The insanity of shark fishing from a kayak...a profile of Lew Childre...a monster goldfish on the loose...the reinvention of fly fishing...angler lands a 900 pound shark...a Duluth plumber invents a new trolling rig...35 years after the Clean Water Act our water still isn't clean...the overlooked Chum...it must be THE NEWS OF THE WEEK!
London's Daily Mail reports on insane fishermen who catch sharks from their kayaks. I'd actually prefer gator fishing.
The Carolina Antique Tackle Collector's Club gets some love from The News & Observer.
From the You Can't Buy That Kind of Good Press File: Consumerist on-line illustrates how Quantum Fishing gains a lifelong customer with its repair policy.
An inspirational story about a young angler who hauls in a very large fish.
The Fort Wayne Journal Gazette reports that a Stewart Gordon is reinventing fly fishing. Most people thought there was nothing wrong with it in the first place...
The NFLCC Gets good press again from Dallas' Ray Sasser. Could someone please get this guy a complimentary NFLCC and ORCA membership???
Angler lands monster 844.4 pound Mako shark, has nightmares for weeks after.
From the Obvious File: The Annapolis Capital declares small baits are the key to success.

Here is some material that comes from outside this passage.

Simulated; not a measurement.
{"formula": "K2CuNbS4", "space_group": "Fddd", "property": "the gap's shift by zero-point motion and by warming, and its slope", "method": {"name": "the gap with temperature, starting from the crystal as relaxed in r²SCAN+rVV10", "program": "VASP 6.6.1; our DFT code; the learned potential PET-OMAD; the learned potential PET-MAD", "settings": {"functional": "r2SCAN"}, "run_in": "r²SCAN", "by_quantity": ["band gap: r²SCAN+rVV10's gap plus its shift to 300 K, by r²SCAN's harmonic phonons, and in part a learned potential's expansion of a structure that it relaxed and DFT didn't", "slope of the gap with temperature, zero-point shift of the gap: r²SCAN's harmonic phonons, and in part a learned potential's expansion of a structure that it relaxed and DFT didn't"], "in_general": "Second-order perturbation theory (Allen, Heine and Cardona, non-adiabatic) shifts the ground state's band edges by PBEsol's or r²SCAN's harmonic phonons, corrected for long polar waves. Thermal expansion comes from a learned potential, which relaxes the crystal itself, and its effect from the ground state's method. Anharmonicity, spin–orbit coupling and excitons are omitted. PBE's zero-point shifts mostly lie within 25% of measured ones (Miglio and others, 2020), and slopes are usually too gentle. A run that names no functional takes r²SCAN where the tool allows that for the crystal, and otherwise PBEsol. In our tests on 15 crystals, r²SCAN's zero-point shifts were 40% over measured ones at the median. PBEsol's shifts are ABINIT's or Quantum ESPRESSO 7.5's, with our own pseudopotentials. r²SCAN's are VASP's, from displaced supercells. Our scripts join the sums and work out α, the expansion, supercells' force constants and, outside ABINIT, the longest waves."}, "caution": "Some of these results are doubtful; see the notes after them.", "values": {"zero-point_shift_of_the_gap_with_r²SCAN's_phonons_in_meV": -192, "shift_of_the_gap_at_300_K_from_the_static_crystal's_with_r²SCAN's_phonons_in_meV": -352, "change_of_the_gap_with_temperature_near_300_K_with_r²SCAN's_phonons_in_meV/K": -0.774, "change_of_the_gap_with_temperature_near_300_K_at_a_fixed_lattice_with_r²SCAN's_phonons_in_meV/K": -0.787, "zero-point_shift_of_the_gap_at_a_fixed_lattice_with_r²SCAN's_phonons_in_meV": -193, "shift_of_the_gap_at_300_K_at_a_fixed_lattice_with_r²SCAN's_phonons_in_meV": -363, "band_gap_at_300_K_with_r²SCAN's_phonons_in_eV": 1.85, "Fröhlich_coupling_α_of_the_more_strongly_coupled_carrier_with_r²SCAN's_phonons": 4.7}, "structure": {"origin_choice": 2, "cell": {"a": 5.525, "b": 12.969, "c": 22.868}, "sites": [["K", "16g", 0.125, 0.125, 0.446], ["Cu", "8a", 0.125, 0.125, 0.125], ["Nb", "8b", 0.125, 0.125, 0.625], ["S", "32h", 0.1196, 0.2732, 0.9313]], "relaxed_in": "r²SCAN+rVV10", "starting_structure": "a measured one from the Crystallography Open Database"}, "notes_on_the_results": {"notes": ["The gap with temperature, by the non-adiabatic theory of Allen, Heine and Cardona in VASP, with r²SCAN's electrons and harmonic phonons in the ground state's own cell. Between the ground state's band edges this calculation has a gap of 2.22 eV.", "At a fixed lattice, zero-point motion moves the valence edge (at a point near k = (0.47, 0, 0)) by +102 meV and the conduction edge (at a point near k = (0, 0, 0.72)) by −91, and so the gap by −193. At 300 K these are +174, −189 and −363 meV.", "For comparison, the long-range field of polar phonons alone would bind a hole by 97 meV (α = 4.7, with ⟨√m⟩² = 3.1 electron masses), and an electron by 79 meV (α = 3.8, with ⟨√m⟩² = 2.1 electron masses). That is Fröhlich's αħω, with ε∞ = 4.4, ε₀ = 7.6 and a mean polar phonon of 21 meV. The Born charges and ε∞ are by perturbation theory in our DFT code, with r²SCAN.", "The phonons' mean energy is 23 meV. The atoms' root mean square displacements along one axis at 0 and 300 K are, in pm: S 6.0 and 14.3; K 7.0 and 16.8; Cu 5.4 and 14.5; Nb 3.9 and 10.8.", "The thermal expansion is by the quasi-harmonic approximation to first order, in the learned potential PET-OMAD, on a structure that the potential relaxed and DFT didn't. Put on the ground state's own cell, it changes the volume by +0.85% at 0 K and +3.85% at 300 K, by which temperature it has changed a by +0.34%, b by +2.36% and c by +1.10%. In r²SCAN+rVV10 that moves the gap by +1 and +10 meV, with a slope of +0.013 meV/K near 300 K. A second learned potential, PET-MAD, gives its own expansion, likewise of a structure that it relaxed, by which the gap in r²SCAN+rVV10 moves by −2 and −3 meV, with a slope of −0.016 meV/K. Such potentials' expansions are typically 10 to 20% off measurement, and they often err on which axis expands more.", "In all, the gap lies −192 meV from the static crystal's at 0 K, and −352 meV at 300 K. Near 300 K it changes by −0.774 meV/K: −0.787 by vibrations and +0.013 by expansion. With r²SCAN+rVV10's static gap of 2.20 eV, that leaves 1.85 eV at 300 K.", "The phonons were calculated in one supercell, of 48 atoms and with one wave vector for its electrons, and interpolated to a mesh of 16×16×16, with a correction for longer polar waves. Halving that mesh moves the shifts at 0 and 300 K by 19 and 10 meV, and the slope by 0.03 meV/K. The sum's broadening, of 20 meV, makes the polar phonons' part of the slope a tenth or two too steep."], "on_the_method": {"caveats": ["A second learned potential, PET-MAD, gives its own expansion, likewise of a structure that it relaxed, by which the gap in r²SCAN+rVV10 moves by −2 and −3 meV, with a slope of −0.016 meV/K. Such potentials' expansions are typically 10 to 20% off measurement, and they often err on which axis expands more."]}}, "run_times": {"this_calculation": ["Our DFT code, r²SCAN single point (16 atoms, 48 k-points): 9 s on 4 vCPUs (Intel Xeon).", "Our DFT code, r²SCAN DFPT permittivity and Born charges with their ground state (16 atoms, 48 k-points, further k-points of its own for the field's response): 16 s on 16 vCPUs (Intel Xeon).", "The learned potential PET-OMAD, relaxation, and quasi-harmonic phonons in supercells (16-atom unit cell): 2.4 min on 4 vCPUs (AMD EPYC).", "Our DFT code, r²SCAN+rVV10 single point, 7 runs (16 atoms, 160 k-points): 7 to 13 s each on 16 vCPUs, summing to 71 s.", "Our DFT code, r²SCAN+rVV10 single point with band energies, 7 runs (16 atoms, 20 k-points): from 5 s to 10 s (both of those: bands at 26 k-points) on 16 vCPUs, summing to 47 s.", "Our DFT code, r²SCAN+rVV10 single point with band energies (16 atoms, 20 k-points, bands at 1 k-point): 9 s on 4 vCPUs (AMD EPYC).", "The learned potential PET-MAD, relaxation, and quasi-harmonic phonons in supercells (16-atom unit cell): 2.7 min on 4 vCPUs (AMD EPYC)."]}}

Duluth Plumber invents new tackle gadget for trolling.
BREAKING NEWS: The Beetle Spin still catches fish.
U.S. Fly Fishing Team ready to "tackle" the world. I just now got that. By "tackle" the author meant "take on." You see, its a clever play on words; tackle meaning both fishing tackle and taking on at the same time. How witty!
Burnham-on-Sea opines on a new tackle shop.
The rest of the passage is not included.